Monday, Feb. 26, 1934
New Plays in Manhattan
The Shining Hour (by Keith Winter; Max Gordon, producer). The first act of The Shining Hour is devoted to limning the Linden family, genteel Yorkshire farmers. The Lindens are excited by foxes, foals, jigsaw puzzles. They live in such smothering juxtaposition that any disturbance is likely to upset the whole family.
The disturbance is cool, assured Mariella (Gladys Cooper) who has married one of the brothers. She responds with rudeness to the spinster sister's rudeness, with love to the love of David (Raymond Massey), the eldest brother. Mariella's husband is smug and blind, but David's wife Judy (Adrianne Allen) sees clearly. Because she likes Mariella, because she loves David and is grateful to him for marrying her, Judy steps under the falling side of a burning barn. Almost mad with resentment, grief and frustration, David strikes crashing discords on the piano, breaks plates. It is Mariella who persuades him that Judy intended her sacrifice to remove, not to create, a barrier.
Impeccably written, The Shining Hour is shored up by the intricately modulated performance of patrician Gladys Cooper and the able assistance of Adrianne Allen. Daughter of a journalist, wife of a publisher (Sir Neville Pearson), conspicuous on the British stage for 20 years before last week's U. S. debut, Gladys Cooper manages London's Playhouse Theatre, has three children.
Queer People (by John Floyd; Galen Bogue, producer) has a queer history. Four years ago, Carroll and Garrett Graham, brothers who had worked on Los Angeles newspapers and in Hollywood studios, wrote the book from which the play was adapted. As a novel, Queer People seemed to Will Hays so raw that he forbade Producer Howard Hughes to turn it into cinema. The publicity which the incident gave the book helped Galen Bogue last week to bill Hal Skelly "in the lovable and immortal role of 'Whitey.' "
Theodore Anthony White was, like most of the book's other characters, supposed to have a living prototype. He is a drunken lustful newshawk, with good intentions and a kind hearted mistress (Gladys George). In the course of his Hollywood career, Whitey becomes successively a press agent, a cinema director, a "professor" in a sporting house, a studio executive. His erratic success story, outlined against the demented pageant of Hollywood business and social idiocies, ends when a director is murdered by the girl Whitey idolizes and Whitey's mistress is rewarded with possibilities of matrimony for saving him in court.

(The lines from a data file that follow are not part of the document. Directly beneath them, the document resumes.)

{"compound": "Zn+Hf co-substituted GaN in the zinc blende structure (cation site fractions: Zn 25%, Hf 25%)", "system": "stress-free, one quasi-random Ga24Zn12Hf12N48 cell", "method": "r²SCAN", "remark": "the same calculation in HSE06 missed its lab check", "computed energy gap (counting any defect levels) [eV]": 1.62}
{"compound": "rock salt AlN with Sc on 4.17% of the cation sites", "system": "stress-free, one quasi-random Al46Sc2N48 cell", "method": "r2SCAN+rVV10", "remark": "the same calculation in HSE06 missed its lab check", "computed energy gap (counting any defect levels) [eV]": 4.05}
{"compound": "wurtzite GaN doped with 33.3% Y on the cation sites", "system": "(0001) film at -1% biaxial strain, one quasi-random Ga32Y16N48 cell, uniform polarization reversal through the layered hexagonal structure", "method": "HSE06 on r2SCAN+rVV10 geometries", "computed energy gap (at the transition state) [eV]": 2.72}
{"compound": "AlN in the flat-layer P6_3/mmc-type hexagonal structure (planarity imposed), 20.8% of cation sites occupied by Sc", "system": "stress-free, one quasi-random Al38Sc10N48 cell", "method": "LDA", "remark": "the same calculation in HSE06 missed its lab check", "computed energy gap (counting any defect levels) [eV]": 1.98}
{"compound": "SrTiO3–BaZrO3 perovskite superlattice with (110) orientation", "system": "1 and 1 cation planes in turn, stress-free, space group Fmm2", "method": "HSE06 on r2SCAN+rVV10 geometries", "remark": "not checked against measurements", "computed energy gap [eV]": 4.03}
{"compound": "Zn-substituted perovskite SrTiO3 (1 Zn on Sr sites per 8 formula units)", "system": "stress-free, space group Amm2", "method": "HSE06 on r2SCAN+rVV10 geometries", "remark": "not checked against measurements", "computed energy gap [eV]": 3.74}
{"compound": "Zn/Zr co-substituted wurtzite AlN with cation-site fractions of 8.33% Zn and 8.33% Zr", "system": "(0001) film at +3% biaxial strain, one quasi-random Al40Zn4Zr4N48 cell", "method": "r2SCAN+rVV10", "remark": "the same calculation in HSE06 missed its lab check", "computed energy gap (counting any defect levels) [eV]": 2.61}
{"compound": "antipolar orthorhombic (Pbca) HfO2 with Al on 12.5% of the cation sites and compensating vacancies on 3.12% of the O sites, with the dopants filling adjacent cation planes in turn, normal to the polar phase's a axis", "system": "stress-free, Hf28Al4O62 cell", "method": "HSE06 on r2SCAN+rVV10 geometries", "remark": "not checked against measurements", "computed energy gap (counting any defect levels) [eV]": 5.56}
{"compound": "scandium-doped HfO2, monoclinic P21/c polymorph, 12.5% cation-site substitution, 3.12% of O sites vacant as compensation", "system": "clamped to the polar phase's (111) plane at +2% biaxial strain, in its own lowest orientation, one quasi-random Hf28Sc4O62 cell", "method": "HSE06 on r2SCAN+rVV10 geometries", "remark": "not checked against measurements", "computed energy gap (counting any defect levels) [eV]": 5.17}
{"compound": "layered hexagonal phase of GaN containing magnesium at 33.3% and tantalum at 16.7% of the cation sites, constrained to stay flat", "system": "stress-free, one quasi-random Ga24Mg16Ta8N48 cell", "method": "r²SCAN", "remark": "the same calculation in HSE06 missed its lab check", "computed energy gap (counting any defect levels) [eV]": 1.88}
{"compound": "monoclinic ZrO2, space group P21/c, with Si substituted on 6.25% of the cation sublattice", "system": "clamped to the polar phase's (001) plane at +3% biaxial strain, in its own lowest orientation, one quasi-random Zr30Si2O64 cell", "method": "r²SCAN", "remark": "not checked against measurements", "computed energy gap (counting any defect levels) [eV]": 4.17}
{"compound": "α-PbO2-type TiO2 with 1 La and 1 Ta both substituting for Ti per 8 formula units", "system": "lowest arrangement found, stress-free, space group C2", "method": "HSE06 on r2SCAN+rVV10 geometries", "remark": "not checked against measurements; the α-PbO2-type cell is partly reconstructed; the α-PbO2-type cell's phonons weren't tested", "computed energy gap [eV]": 4.06}
{"compound": "Y/Nb-substituted SrTiO3 in the perovskite structure (1 Ti-site Y and 1 Ti-site Nb per 8 f.u.)", "system": "lowest arrangement found, stress-free, space group P1", "method": "HSE06 on r2SCAN+rVV10 geometries", "remark": "not checked against measurements", "computed energy gap [eV]": 3.66}
{"compound": "antipolar orthorhombic (Pbca) HfO2 with Si on 6.25% of the cation sites", "system": "clamped to the polar phase's (001) plane at +3% biaxial strain, in its own lowest orientation, one quasi-random Hf30Si2O64 cell", "method": "GGA-PBEsol", "remark": "not checked against measurements", "computed energy gap (counting any defect levels) [eV]": 3.85}
{"compound": "oxygen-deficient antipolar Pbca Hf0.5Zr0.5O2 with cation fractions of 6.25% Gd and 3.12% Ti compensated by vacancies at 1.56% of the oxygen positions", "system": "stress-free, one quasi-random Zr15Hf14Gd2TiO63 cell", "method": "LDA", "remark": "not checked against measurements; 4f levels left out", "computed energy gap (counting any defect levels) [eV]": 3.23}
{"compound": "tetragonal (P42/nmc) HfO2 with Ca on 6.25% of the cation sites and compensating vacancies on 3.12% of the O sites", "system": "clamped to the polar phase's (001) plane at -2% biaxial strain, in its own lowest orientation, one quasi-random Hf30Ca2O62 cell", "method": "LDA", "remark": "not checked against measurements; the tetragonal cell is distorted, and is tetragonal only on average", "computed energy gap (counting any defect levels) [eV]": 4.11}
{"compound": "Ca-doped polar orthorhombic (Pca2_1) HfO2 with Ca on 3.12% of cation sites, compensating vacancies on 1.56% and uncompensated vacancies on 1.56% of the O sites", "system": "stress-free, one quasi-random Hf31CaO62 cell", "method": "HSE06 on r2SCAN+rVV10 geometries", "remark": "not checked against measurements", "computed energy gap (counting any defect levels) [eV]": 2.52}
{"compound": "wurtzite AlN doped with 41.7% In on the cation sites", "system": "stress-free, one quasi-random Al28In20N48 cell, uniform polarization reversal through the layered hexagonal structure", "method": "HSE06 on r2SCAN+rVV10 geometries", "computed energy gap (at the transition state) [eV]": 2.41}
{"compound": "Sc-Ta co-doped m-ZrO2 (P21/c), 12.5 cat% Sc and 12.5 cat% Ta", "system": "stress-free, one quasi-random Zr24Sc4Ta4O64 cell", "method": "r2SCAN+rVV10", "remark": "not checked against measurements", "computed energy gap (counting any defect levels) [eV]": 3.85}
{"compound": "polar Pca2₁ ZrO2 with cation-site Ta and anion-site N fractions of 6.25% and 3.12% respectively", "system": "stress-free, one quasi-random Zr30Ta2O62N2 cell", "method": "LDA", "remark": "not checked against measurements", "computed energy gap (counting any defect levels) [eV]": 3.37}
{"compound": "5-layer stack of WSe2 in AbA BcB CbC BaB AbA stacking", "system": "sites lettered from the bottom, anions in capitals", "method": "HSE06 on r2SCAN+rVV10 geometries", "remark": "not checked against measurements", "computed energy gap [eV]": 1.62}
{"compound": "wurtzite GaN in which Be replaces 4.17% of the cations and O replaces 4.17% of the anions", "system": "stress-free, one quasi-random Ga46Be2N46O2 cell", "method": "HSE06 on r2SCAN+rVV10 geometries", "remark": "this method missed its lab check", "computed energy gap (counting any defect levels) [eV]": 3.31}
{"compound": "180° domain wall parallel to (10-10) in ZnO (wurtzite, P6_3mc)", "system": "the zigzag inversion boundary IDB*, at +4% biaxial strain across the polar axis", "method": "HSE06 on r2SCAN+rVV10 geometries", "remark": "not checked against measurements; small changes of the gap are unreliable", "computed energy gap (of a single domain, on the supercell's k-mesh) [eV]": 2.50, "computed energy gap (with the walls, on the supercell's k-mesh) [eV]": 2.50, "ΔEv (relative to single domain) [eV]": 0.01, "conduction band edge relative to a single domain's [eV]": 0.01}
{"compound": "polar o-HfO2 with 3.12% of the cations replaced by Ba and 1.56% of the O sites left vacant as compensation", "system": "(001) film at -2% biaxial strain, one quasi-random Hf31BaO63 cell, uniform polarization reversal through the tetragonal structure", "method": "HSE06 on r2SCAN+rVV10 geometries", "remark": "the tetragonal structure is distorted", "computed energy gap (at the transition state) [eV]": 5.97}
{"compound": "perovskite BaTiO3 with 1 Ga for Ti and 1 Nb for Ti in 8 formula units", "system": "lowest arrangement found, stress-free, space group Cm", "method": "HSE06 on r2SCAN+rVV10 geometries", "remark": "not checked against measurements", "computed energy gap [eV]": 3.41}
{"compound": "polar orthorhombic (Pca21) ZrO2 with Se on 6.25% of the anion sites", "system": "stress-free, Zr32O60Se4 cell", "method": "HSE", "remark": "not checked against measurements", "computed energy gap (counting any defect levels) [eV]": 3.23}
{"compound": "anatase TiO2:Sc (2 Sc replacing Ti, 1 O vacancy, 8-formula-unit cell)", "system": "lowest arrangement found, stress-free, space group P1", "method": "HSE06 on r2SCAN+rVV10 geometries", "remark": "not checked against measurements; the anatase cell is probably only metastable; the anatase cell is partly reconstructed", "computed energy gap [eV]": 4.56}
{"compound": "layered hexagonal polymorph of GaN (kept unbuckled) with magnesium on 6.25% of the metal sites and 2.08% of the nitrogen sites vacant for charge balance", "system": "stress-free, one quasi-random Ga45Mg3N47 cell", "method": "HSE06 on r2SCAN+rVV10 geometries", "remark": "this method missed its lab check", "computed energy gap (counting any defect levels) [eV]": 1.59}
{"compound": "cubic zinc-blende AlN with 25% of the cations substituted by Er", "system": "stress-free, one quasi-random Al36Er12N48 cell", "method": "GGA-PBEsol", "remark": "the same calculation in HSE06 missed its lab check; 4f levels left out", "computed energy gap (counting any defect levels) [eV]": 2.78}
{"compound": "Ruddlesden-Popper Sr3Ti2O7 with 1 Ca for Sr in 2 formula units", "system": "stress-free, space group P1", "method": "DD-PBE0 on r2SCAN+rVV10 geometries", "remark": "not checked against measurements", "computed energy gap [eV]": 3.65}
{"compound": "P42/nmc tetragonal HfO2, Ba on 6.25% of cation sites, compensating O vacancies on 3.12% of O sites", "system": "clamped to the polar phase's (001) plane at +2% biaxial strain, in its own lowest orientation, one quasi-random Hf30Ba2O62 cell", "method": "HSE06 on r2SCAN+rVV10 geometries", "remark": "not checked against measurements; the tetragonal cell is distorted, and is tetragonal only on average", "computed energy gap (counting any defect levels) [eV]": 5.84}
{"compound": "Hf-substituted perovskite CaTiO3 (6 Hf on Ti sites per 8 formula units)", "system": "one quasi-random cell, stress-free, space group P1", "method": "GGA-PBEsol", "remark": "not checked against measurements", "computed energy gap [eV]": 3.24}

If John Floyd had tried less arduously to include all the queer people in the Graham book and treated them as incidental to his main theme, his play might have made more sense. As it is, Whitey seems less than an immortal hero but Hal Skelly's teetering performance gives the play what vitality it has. Its fundamental defect is that libeling Hollywood has long since ceased to be sufficient grounds for drama.
Richard of Bordeaux (by Gordon Daviot; William Mollison, producer). Richard II of England was an unhappy monarch. He ascended the throne at the age of ten. His uncles, the Dukes of Lancaster, York and Gloucester, were his regents. By 1385, when this play opens, Richard was in serious trouble. His uncles disapproved his pacifist foreign policies. They beheaded for treason all his amiable friends except the Earl of Oxford, who proved himself a coward at Radcote Bridge in the civil war then raging. All this was enough to embitter a more powerful character than Richard. When his Queen Anne died of the plague, he set out for revenge, executed most of his enemies, made the mistake of letting Lancaster's son, Henry Derby, off with exile. When Derby, summoned back to England by the Archbishop of Canterbury, won the battle of Radcote, Richard went to the Tower of London, gloomily signed an abdication in favor of the rival whom he most despised.
Richard of Bordeaux investigates these medieval ups & downs with the proper air of heroic circumspection and a clanking of armor unequaled on the Manhattan stage since John Barrymore last appeared in Richard III. Dennis King (Richard) is surrounded by a cast of seasoned costume-play actors who can cry "My Lord," with real authority.
Gordon Daviot, whose name is Agnes MacIntosh, is an Inverness novelist. She spent seven years gathering material for Richard of Bordeaux. When William Mollison produced it in London it became one of last year's biggest hits. She writes with grace, simplicity and reverence for the fact, but lacks the crackle and fire that Maxwell Anderson worked into the Theatre Guild's current Mary of Scotland.